Happy spring everybody.
What? It’s not spring you say? Ha! That’s what I said, too, when someone told me that there is an alternative way to determine spring.
Heresy, you say! Yes I did too, until an astute denizen of the newsroom got on the Internet to back up his claim that there are some people who consider March 1 as the first day of spring.
While he pounded his computer keys in search of the truth, I slapped my palms hard against my ears and shouted “Woo! Woo! Bleeeeeaaaah…wah, wah, wah, wah!” so I wouldn’t have to listen to this apostasy.
Okay, it didn’t quite go downlike that. But it was a surprise to learn about “meteorological spring.” What’s more, when I heard the reason for it, I actually thought, “That’s not a bad idea.”
But then, that’s how they get you.
Logic. Sense. All manner of evil techniques are employed these days to force change.
“Spring falls on the equinox,” I lamented while collapsing into a puddle of despair as the world as I know it crumbles around me.
Oh, right, sorry, I had abandoned that ludicrous anecdote three paragraphs back.
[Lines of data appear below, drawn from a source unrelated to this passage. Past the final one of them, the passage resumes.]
Relaxed structures from a DFT study of these cases:
- the reaction HfH3* + Cl* + H2(g) → HfH4* + HCl(g) at a top Hf atom (originally bonded to 4 O and 3 Cl) on chlorinated monoclinic HfO2(-111), with 9.2 Cl per nm²
- the reaction HfH4* → Hf vacancy + HfH4(g) at a top Hf atom (originally bonded to 4 O and 3 Cl) on chlorinated monoclinic HfO2(-111), with 9.2 Cl per nm²
- the reaction Hf* + 4 Cl* → Hf vacancy + HfCl4(g) at a top Hf atom (originally bonded to 4 O and 3 Cl) on chlorinated monoclinic HfO2(-111), with 9.2 Cl per nm²
- the reaction Hf* + 4 Cl* + 4 H2(g) → Hf vacancy + HfH4(g) + 4 HCl(g) at a top Hf atom (originally bonded to 4 O and 3 Cl) on chlorinated monoclinic HfO2(-111), with 9.2 Cl per nm²
- a top Hf atom (originally bonded to 4 O and 3 Cl) carrying 3 H (the surface has 3 Cl fewer) on chlorinated monoclinic HfO2(-111), with 9.2 Cl per nm²
- a top Hf atom (originally bonded to 4 O and 3 Cl) carrying 4 H (the surface has 4 Cl fewer) on chlorinated monoclinic HfO2(-111), with 9.2 Cl per nm²

They can include metastable forms and reference structures, such as a clean host or a free molecule. Learned potentials proposed many of the starting structures, and made any amorphous part.

A slab (Cl20H4Hf36O60), relaxed in r2SCAN+rVV10 with the first 42 atoms held:
120
Lattice="11.8704 0 0 -4.9449 11.0328 0 0 0 30" pbc="T T F"
Cl 4.511 2.11 6
Cl -1.092 5.788 6.001
Cl 5.171 9.465 6
Cl -0.351 2.509 6.469
Cl 5.913 6.187 6.468
Cl 0.31 9.863 6.469
Cl 7.944 3.608 6.684
Cl 2.34 7.286 6.684
Cl -3.265 10.963 6.684
Cl 7.888 0.628 6.99
Cl 2.283 4.305 6.99
Cl -3.322 7.982 6.99
O 10.39 0.469 8.192
Hf 9.594 2.335 8.177
O 4.785 4.146 8.191
Hf 3.989 6.012 8.177
O -0.821 7.824 8.192
Hf -1.616 9.69 8.177
Hf 3.752 2.41 8.281
Hf -1.853 6.087 8.281
Hf 4.413 9.765 8.281
O 4.139 0.48 8.472
O -1.466 4.158 8.473
O 4.799 7.835 8.473
Hf 6.124 0.074 8.667
Hf 0.519 3.752 8.666
Hf 6.784 7.429 8.666
O 1.78 2.051 8.759
O 8.045 5.729 8.76
O 2.44 9.406 8.759
Hf 0.452 0.42 8.874
Hf 6.717 4.098 8.874
Hf 1.112 7.775 8.874
O 5.896 2.092 9.122
O 0.29 5.77 9.121
O 6.556 9.447 9.121
O -0.585 2.196 9.509
O 5.681 5.873 9.509
O 0.076 9.551 9.509
O 8.383 2.891 9.671
O 2.777 6.569 9.671
O -2.828 10.246 9.671
O 3.75 2.934 10.383
O -1.842 6.585 10.392
O 4.422 10.275 10.371
O 6.606 0.192 10.735
O 7.301 7.539 10.74
O 1.012 3.872 10.753
O 0.227 0.294 10.99
O 6.494 3.955 10.987
O 0.891 7.656 10.977
Hf 6.124 9.351 11.237
Hf 5.423 2.04 11.267
Hf -0.157 5.726 11.285
O 4.874 7.762 11.431
O 4.184 0.414 11.467
O -1.405 4.08 11.491
Hf -0.279 2.315 11.632
Hf 6.012 5.972 11.649
Hf 0.363 9.664 11.627
Hf 8.526 3.474 11.69
Hf 2.935 7.166 11.676
Hf -2.697 10.836 11.69
O 4.071 5.368 11.834
O -1.557 9.06 11.827
Hf 8.375 0.069 11.916
O 9.675 1.659 11.861
Hf 2.801 3.784 11.962
Hf -2.788 7.411 11.995
O 1.744 1.854 12.32
O 8.066 5.454 12.305
O 2.395 9.188 12.291
O 7.202 1.904 12.511
O 1.661 5.627 12.507
O -3.995 9.274 12.502
O 5.11 10.146 12.841
O 4.474 2.847 12.874
O -1.055 6.604 12.861
O 6.105 6.417 13.607
O -0.168 2.859 13.7
O 3.346 7.329 13.743
O 0.519 10.263 13.678
O 8.864 3.422 13.782
O -2.397 10.946 13.775
O 8.007 0.014 14.062
O 2.443 3.761 14.145
O -3.249 7.33 14.099
Hf 1.541 1.69 14.421
Hf 2.214 9.04 14.425
O 0.181 0.171 14.467
O 6.424 3.742 14.518
Hf 7.766 5.377 14.476
O 0.924 7.423 14.526
Hf 7.704 2 14.584
Hf 2.238 5.785 14.64
Hf -3.624 9.34 14.605
H 4.193 5.332 14.691
O -1.55 8.949 14.831
Hf 5.163 10.586 14.764
Hf 4.464 3.366 14.901
O -2.028 5.244 14.909
Hf -1.094 7.024 14.95
Hf -0.762 10.742 15.141
O 3.451 1.638 15.197
Hf -1.386 3.376 15.191
Hf 5.042 7.293 15.236
O 6.381 8.878 15.213
O 9.603 1.497 15.299
O 3.927 9.127 15.496
H 6.686 6.186 15.875
H 3.179 6.746 16
Cl 5.952 1.48 16.307
Cl 0.435 5.296 16.326
Cl 0.914 9.467 16.642
Cl 0.381 2.267 16.663
Cl 8.364 3.663 16.738
Cl -2.82 10.538 16.791
Cl 3.649 4.154 17.033
H 5.073 6.949 17.019
Cl -2.178 7.21 17.148

A slab (Cl20H4Hf36O60), relaxed in r2SCAN+rVV10 with the first 42 atoms held:
120
Lattice="11.8704 0 0 -4.9449 11.0328 0 0 0 30" pbc="T T F"
Cl 4.511 2.11 6
Cl -1.092 5.788 6.001
Cl 5.171 9.465 6
Cl -0.351 2.509 6.469
Cl 5.913 6.187 6.468
Cl 0.31 9.863 6.469
Cl 7.944 3.608 6.684
Cl 2.34 7.286 6.684
Cl -3.265 10.963 6.684
Cl 7.888 0.628 6.99
Cl 2.283 4.305 6.99
Cl -3.322 7.982 6.99
O 10.39 0.469 8.192
Hf 9.594 2.335 8.177
O 4.785 4.146 8.191
Hf 3.989 6.012 8.177
O -0.821 7.824 8.192
Hf -1.616 9.69 8.177
Hf 3.752 2.41 8.281
Hf -1.853 6.087 8.281
Hf 4.413 9.765 8.281
O 4.139 0.48 8.472
O -1.466 4.158 8.473
O 4.799 7.835 8.473
Hf 6.124 0.074 8.667
Hf 0.519 3.752 8.666
Hf 6.784 7.429 8.666
O 1.78 2.051 8.759
O 8.045 5.729 8.76
O 2.44 9.406 8.759
Hf 0.452 0.42 8.874
Hf 6.717 4.098 8.874
Hf 1.112 7.775 8.874
O 5.896 2.092 9.122
O 0.29 5.77 9.121
O 6.556 9.447 9.121
O -0.585 2.196 9.509
O 5.681 5.873 9.509
O 0.076 9.551 9.509
O 8.383 2.891 9.671
O 2.777 6.569 9.671
O -2.828 10.246 9.671
O 3.744 2.948 10.392
O -1.854 6.568 10.387
O 4.421 10.257 10.366
O 6.596 0.196 10.731
O 7.3 7.523 10.736
O 1.005 3.875 10.763
O 0.226 0.297 10.989
O 6.489 3.958 10.968
O 0.884 7.651 10.975
Hf 6.127 9.359 11.24
Hf 5.401 2.041 11.284
Hf -0.157 5.721 11.274
O 4.177 0.411 11.472
O -1.415 4.086 11.5
O 4.905 7.746 11.476
Hf -0.278 2.318 11.633
Hf 6.008 5.946 11.599
Hf 0.365 9.667 11.631
Hf 8.522 3.466 11.692
Hf 2.933 7.189 11.685
Hf -2.704 10.837 11.698
O 9.669 1.663 11.841
O -1.562 9.055 11.814
Hf 8.367 0.069 11.905
O 4.095 5.384 11.863
Hf 2.815 3.775 12.003
Hf -2.795 7.431 11.98
O 1.748 1.852 12.319
O 2.384 9.208 12.267
O 7.976 5.442 12.36
O 7.203 1.912 12.496
O 1.678 5.635 12.497
O -4.002 9.277 12.499
O -1.086 6.595 12.845
O 5.117 10.165 12.823
O 4.479 2.855 12.887
H 6.133 6.424 13.596
O -0.181 2.822 13.695
O 3.324 7.423 13.729
O 0.515 10.269 13.679
O 8.881 3.416 13.779
O -2.418 10.935 13.777
O 8.014 0.012 14.029
O 8.562 7.302 14.037
O 2.389 3.742 14.179
Hf 1.571 1.692 14.433
O 0.873 7.457 14.402
O 0.183 0.154 14.534
O 6.459 3.751 14.515
Hf 7.855 5.36 14.522
Hf 2.188 9.051 14.452
Hf 7.699 1.994 14.567
Hf 2.221 5.822 14.603
Hf -3.654 9.322 14.639
O 4.199 5.402 14.845
O -1.579 8.937 14.784
Hf 5.157 10.576 14.753
O -1.965 5.217 14.878
Hf -1.083 7.035 14.895
Hf 4.491 3.439 14.992
O 6.33 8.813 15.12
Hf -0.78 10.747 15.135
O 3.477 1.634 15.174
Hf -1.369 3.337 15.195
O 9.595 1.489 15.308
Hf 4.898 7.298 15.363
O 3.896 9.192 15.555
H 6.602 6.208 15.733
H 2.88 7.016 16.001
Cl 6.035 1.35 16.281
Cl 0.45 5.402 16.362
Cl 0.794 9.35 16.649
Cl 0.421 2.325 16.671
Cl 8.368 3.698 16.726
Cl -2.808 10.54 16.8
Cl -2.574 7.191 16.932
H 4.891 7.089 17.163
Cl 3.963 3.767 17.318

A slab (Cl20H4Hf36O60), relaxed in r2SCAN+rVV10 with the first 42 atoms held:
120
Lattice="11.8704 0 0 -4.9449 11.0328 0 0 0 30" pbc="T T F"
Cl 4.511 2.11 6
Cl -1.092 5.788 6.001
Cl 5.171 9.465 6
Cl -0.351 2.509 6.469
Cl 5.913 6.187 6.468
Cl 0.31 9.863 6.469
Cl 7.944 3.608 6.684
Cl 2.34 7.286 6.684
Cl -3.265 10.963 6.684
Cl 7.888 0.628 6.99
Cl 2.283 4.305 6.99
Cl -3.322 7.982 6.99
O 10.39 0.469 8.192
Hf 9.594 2.335 8.177
O 4.785 4.146 8.191
Hf 3.989 6.012 8.177
O -0.821 7.824 8.192
Hf -1.616 9.69 8.177
Hf 3.752 2.41 8.281
Hf -1.853 6.087 8.281
Hf 4.413 9.765 8.281
O 4.139 0.48 8.472
O -1.466 4.158 8.473
O 4.799 7.835 8.473
Hf 6.124 0.074 8.667
Hf 0.519 3.752 8.666
Hf 6.784 7.429 8.666
O 1.78 2.051 8.759
O 8.045 5.729 8.76
O 2.44 9.406 8.759
Hf 0.452 0.42 8.874
Hf 6.717 4.098 8.874
Hf 1.112 7.775 8.874
O 5.896 2.092 9.122
O 0.29 5.77 9.121
O 6.556 9.447 9.121
O -0.585 2.196 9.509
O 5.681 5.873 9.509
O 0.076 9.551 9.509
O 8.383 2.891 9.671
O 2.777 6.569 9.671
O -2.828 10.246 9.671
O 3.744 2.948 10.392
O -1.853 6.567 10.385
O 4.421 10.257 10.366
O 6.596 0.197 10.731
O 7.3 7.523 10.735
O 1.005 3.875 10.762
O 0.226 0.297 10.989
O 6.489 3.958 10.968
O 0.884 7.651 10.975
Hf 6.127 9.36 11.241
Hf 5.401 2.041 11.284
Hf -0.156 5.72 11.272
O 4.177 0.411 11.473
O -1.415 4.086 11.501
O 4.905 7.746 11.476
Hf -0.278 2.317 11.633
Hf 6.008 5.946 11.6
Hf 0.365 9.667 11.631
Hf 8.521 3.467 11.693
Hf 2.933 7.19 11.684
Hf -2.704 10.836 11.7
O 9.669 1.663 11.841
O -1.562 9.055 11.814
Hf 8.367 0.07 11.905
O 4.094 5.384 11.863
Hf 2.815 3.775 12.004
Hf -2.797 7.433 11.975
O 1.748 1.851 12.321
O 2.384 9.208 12.266
O 7.976 5.441 12.361
O 7.202 1.912 12.496
O 1.677 5.635 12.497
O -4.003 9.278 12.5
O -1.086 6.597 12.842
O 5.118 10.167 12.823
O 4.479 2.857 12.887
H 6.132 6.423 13.596
O -0.182 2.818 13.696
O 3.322 7.423 13.729
O 0.515 10.269 13.679
O 8.88 3.417 13.78
O -2.419 10.932 13.779
O 8.014 0.012 14.029
O 8.563 7.302 14.025
O 2.387 3.742 14.18
Hf 1.572 1.69 14.434
O 0.872 7.458 14.396
O 0.185 0.151 14.543
O 6.459 3.752 14.516
Hf 7.856 5.363 14.527
Hf 2.189 9.051 14.452
Hf 7.698 1.994 14.567
Hf 2.218 5.822 14.603
Hf -3.652 9.317 14.646
O 4.196 5.403 14.845
O -1.576 8.937 14.788
Hf 5.158 10.575 14.753
O -1.961 5.216 14.879
Hf -1.084 7.034 14.883
Hf 4.491 3.441 14.992
O 6.329 8.809 15.116
Hf -0.779 10.748 15.135
O 3.48 1.636 15.17
Hf -1.37 3.334 15.196
O 9.594 1.488 15.309
Hf 4.897 7.298 15.36
O 3.896 9.192 15.555
H 6.592 6.203 15.732
H 2.875 7.02 16
Cl 6.036 1.348 16.282
Cl 0.446 5.417 16.368
Cl 0.796 9.348 16.649
Cl 0.424 2.334 16.671
Cl 8.368 3.698 16.727
Cl -2.802 10.547 16.803
Cl -2.642 7.196 16.894
H 4.892 7.09 17.161
Cl 3.964 3.767 17.319

A slab (Cl20H4Hf36O60), relaxed in r2SCAN+rVV10 with the first 42 atoms held:
120
Lattice="11.8704 0 0 -4.9449 11.0328 0 0 0 30" pbc="T T F"
Cl 4.511 2.11 6
Cl -1.092 5.788 6.001
Cl 5.171 9.465 6
Cl -0.351 2.509 6.469
Cl 5.913 6.187 6.468
Cl 0.31 9.863 6.469
Cl 7.944 3.608 6.684
Cl 2.34 7.286 6.684
Cl -3.265 10.963 6.684
Cl 7.888 0.628 6.99
Cl 2.283 4.305 6.99
Cl -3.322 7.982 6.99
O 10.39 0.469 8.192
Hf 9.594 2.335 8.177
O 4.785 4.146 8.191
Hf 3.989 6.012 8.177
O -0.821 7.824 8.192
Hf -1.616 9.69 8.177
Hf 3.752 2.41 8.281
Hf -1.853 6.087 8.281
Hf 4.413 9.765 8.281
O 4.139 0.48 8.472
O -1.466 4.158 8.473
O 4.799 7.835 8.473
Hf 6.124 0.074 8.667
Hf 0.519 3.752 8.666
Hf 6.784 7.429 8.666
O 1.78 2.051 8.759
O 8.045 5.729 8.76
O 2.44 9.406 8.759
Hf 0.452 0.42 8.874
Hf 6.717 4.098 8.874
Hf 1.112 7.775 8.874
O 5.896 2.092 9.122
O 0.29 5.77 9.121
O 6.556 9.447 9.121
O -0.585 2.196 9.509
O 5.681 5.873 9.509
O 0.076 9.551 9.509
O 8.383 2.891 9.671
O 2.777 6.569 9.671
O -2.828 10.246 9.671
O 3.752 2.925 10.385
O -1.842 6.584 10.37
O 4.415 10.297 10.377
O 6.606 0.185 10.748
O 7.276 7.549 10.73
O 1.026 3.869 10.754
O 0.232 0.298 10.991
O 6.484 3.955 10.98
O 0.89 7.637 10.983
Hf -0.146 5.692 11.23
Hf 5.437 2.016 11.269
Hf 6.098 9.391 11.279
O 4.856 7.763 11.438
O 4.183 0.394 11.484
O -1.403 4.088 11.464
Hf -0.277 2.312 11.641
Hf 5.995 5.963 11.601
Hf 0.369 9.654 11.626
Hf 8.521 3.493 11.703
Hf 2.938 7.159 11.686
Hf -2.7 10.815 11.716
O -1.556 9.026 11.829
O 9.673 1.701 11.852
O 4.065 5.366 11.868
Hf -2.845 7.442 11.928
Hf 8.409 0.093 11.957
Hf 2.82 3.74 11.991
O 8.006 5.502 12.288
O 2.418 9.172 12.287
O 1.754 1.81 12.356
O 7.252 1.922 12.495
O 1.638 5.627 12.523
O -4 9.289 12.519
O 4.458 2.804 12.845
O -1.117 6.509 12.817
O 5.123 10.219 12.852
O 6.104 6.535 13.582
O 0.463 10.103 13.648
O -0.179 2.809 13.661
O 8.879 3.664 13.803
O 3.332 7.321 13.829
O -2.372 10.876 13.836
O -3.198 7.357 14.012
O 3.058 11.014 14.137
O 2.471 3.739 14.174
O 6.45 3.803 14.361
Hf 2.177 9.068 14.382
Hf 1.483 1.67 14.465
Hf 7.73 5.395 14.473
O 0.888 7.516 14.535
Hf 7.599 2.036 14.623
Hf 2.003 5.711 14.604
H 6.103 8.836 14.575
O 0.201 0.055 14.669
Hf -1.096 6.924 14.735
Hf -3.542 9.307 14.718
H 4.161 5.328 14.818
Hf 4.546 3.217 14.918
Hf 5.129 10.734 14.888
O 5.729 1.438 15.124
O 9.67 1.643 15.054
Hf -1.365 3.591 15.14
O 0.139 5.171 15.125
Hf 5.07 7.177 15.113
O -1.52 8.86 15.139
H 4.025 9.043 15.228
Hf -0.688 10.883 15.168
O 3.292 1.658 15.323
O -2.316 5.449 15.465
H 6.187 5.741 15.775
Cl 7.273 7.865 16.613
Cl 1.18 9.862 16.62
Cl 0.382 2.547 16.654
Cl 3.029 6.854 16.734
Cl 8.191 3.299 16.779
Cl -2.688 10.601 16.9
Cl 4.452 3.796 17.237
Cl 5.054 10.37 17.249

A slab (Cl20H4Hf36O60), relaxed in r2SCAN+rVV10 with the first 42 atoms held:
120
Lattice="11.8704 0 0 -4.9449 11.0328 0 0 0 30" pbc="T T F"
Cl 4.511 2.11 6
Cl -1.092 5.788 6.001
Cl 5.171 9.465 6
Cl -0.351 2.509 6.469
Cl 5.913 6.187 6.468
Cl 0.31 9.863 6.469
Cl 7.944 3.608 6.684
Cl 2.34 7.286 6.684
Cl -3.265 10.963 6.684
Cl 7.888 0.628 6.99
Cl 2.283 4.305 6.99
Cl -3.322 7.982 6.99
O 10.39 0.469 8.192
Hf 9.594 2.335 8.177
O 4.785 4.146 8.191
Hf 3.989 6.012 8.177
O -0.821 7.824 8.192
Hf -1.616 9.69 8.177
Hf 3.752 2.41 8.281
Hf -1.853 6.087 8.281
Hf 4.413 9.765 8.281
O 4.139 0.48 8.472
O -1.466 4.158 8.473
O 4.799 7.835 8.473
Hf 6.124 0.074 8.667
Hf 0.519 3.752 8.666
Hf 6.784 7.429 8.666
O 1.78 2.051 8.759
O 8.045 5.729 8.76
O 2.44 9.406 8.759
Hf 0.452 0.42 8.874
Hf 6.717 4.098 8.874
Hf 1.112 7.775 8.874
O 5.896 2.092 9.122
O 0.29 5.77 9.121
O 6.556 9.447 9.121
O -0.585 2.196 9.509
O 5.681 5.873 9.509
O 0.076 9.551 9.509
O 8.383 2.891 9.671
O 2.777 6.569 9.671
O -2.828 10.246 9.671
O 3.763 2.916 10.389
O -1.844 6.594 10.401
O 4.421 10.282 10.394
O 6.622 0.199 10.744
O 7.293 7.547 10.746
O 1.013 3.875 10.757
O 0.224 0.284 10.987
O 6.496 3.958 10.987
O 0.88 7.638 10.982
Hf 5.447 2.022 11.266
Hf -0.167 5.71 11.309
Hf 6.108 9.37 11.27
O 4.86 7.756 11.431
O 4.195 0.409 11.472
O -1.414 4.077 11.48
Hf -0.276 2.306 11.631
Hf 5.999 5.977 11.597
Hf 0.371 9.66 11.612
Hf 8.525 3.464 11.703
Hf 2.917 7.143 11.665
Hf -2.69 10.834 11.679
O 9.667 1.673 11.849
O 4.071 5.361 11.82
O -1.548 9.046 11.826
Hf 8.408 0.072 11.977
Hf 2.793 3.777 11.967
Hf -2.781 7.421 11.998
O 1.757 1.817 12.304
O 8.022 5.494 12.306
O 2.403 9.177 12.265
O 7.229 1.919 12.531
O 1.65 5.626 12.535
O -3.965 9.29 12.515
O 4.488 2.836 12.875
O -1.125 6.514 12.902
O 5.127 10.139 12.885
O -0.186 2.783 13.638
O 6.064 6.474 13.601
O 0.492 10.136 13.631
O 3.303 7.331 13.726
O 8.826 3.597 13.808
O -2.343 10.959 13.797
O 2.461 3.695 14.074
O -3.265 7.363 14.152
O 3.075 10.995 14.159
Hf 1.497 1.706 14.427
Hf 7.782 5.378 14.421
Hf 2.144 9.05 14.357
O 0.215 0.081 14.572
O 6.426 3.86 14.637
O 0.934 7.474 14.635
Hf -3.465 9.367 14.61
Hf 7.609 2.021 14.672
H 4.202 5.358 14.71
Hf 2.045 5.673 14.731
Hf 4.484 3.204 14.869
H 6.3 8.772 14.887
O -1.471 8.934 14.942
Hf 5.182 10.722 14.883
O 9.693 1.595 15.031
Hf -1.05 6.922 15.032
Hf 4.9 7.235 15.003
O 5.695 1.463 15.127
Hf -1.335 3.561 15.144
O 0.167 5.075 15.097
H 4.013 9.002 15.185
Hf -0.671 10.879 15.157
O 3.269 1.64 15.427
O -2.333 5.339 15.417
H 3.187 6.905 15.998
Cl 0.337 2.438 16.642
Cl 6.562 6.333 16.604
Cl 1.22 9.894 16.598
Cl 3.207 4.315 16.838
Cl 8.29 3.074 16.887
Cl -2.844 10.37 16.861
Cl 5.215 10.12 17.211
Cl -0.81 7.119 17.41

But I was surprised to learn that meteorologists decided sometime around the 1950’s that there was an easier way to reckon the seasons than following the astronomical model which determines that the seasons change on the equinoxes and the solstices. The next equinox (meaning equal day and night, thus every day going forward from then on is increasingly longer than the night) is 9:30 p.m., March 19, thus the first day of spring is Sunday, March 20.
Well, not if you’re a meteorologist. Meteorologists decided that the seasons should be based on the calendar.
Under the astronomical system, the equinox and the solstices occur on varying dates sometime in the third week of March, June, September and December. “Sometime in the third week” is a remarkably unscientific determinant. But that’s the way it is with the heavenly bodies. Planets wobble, stars have elliptical orbits – listen to me trying to sound like I know what I’m talking about. I know it’s spring when my calendar says, “First day of spring.”
But now, I can go with the meteorological season because 60 years ago a bunch of weather persons decided that it made more sense to just divide the seasons up based on the calendar. Four seasons divided into 12 months means three months per season.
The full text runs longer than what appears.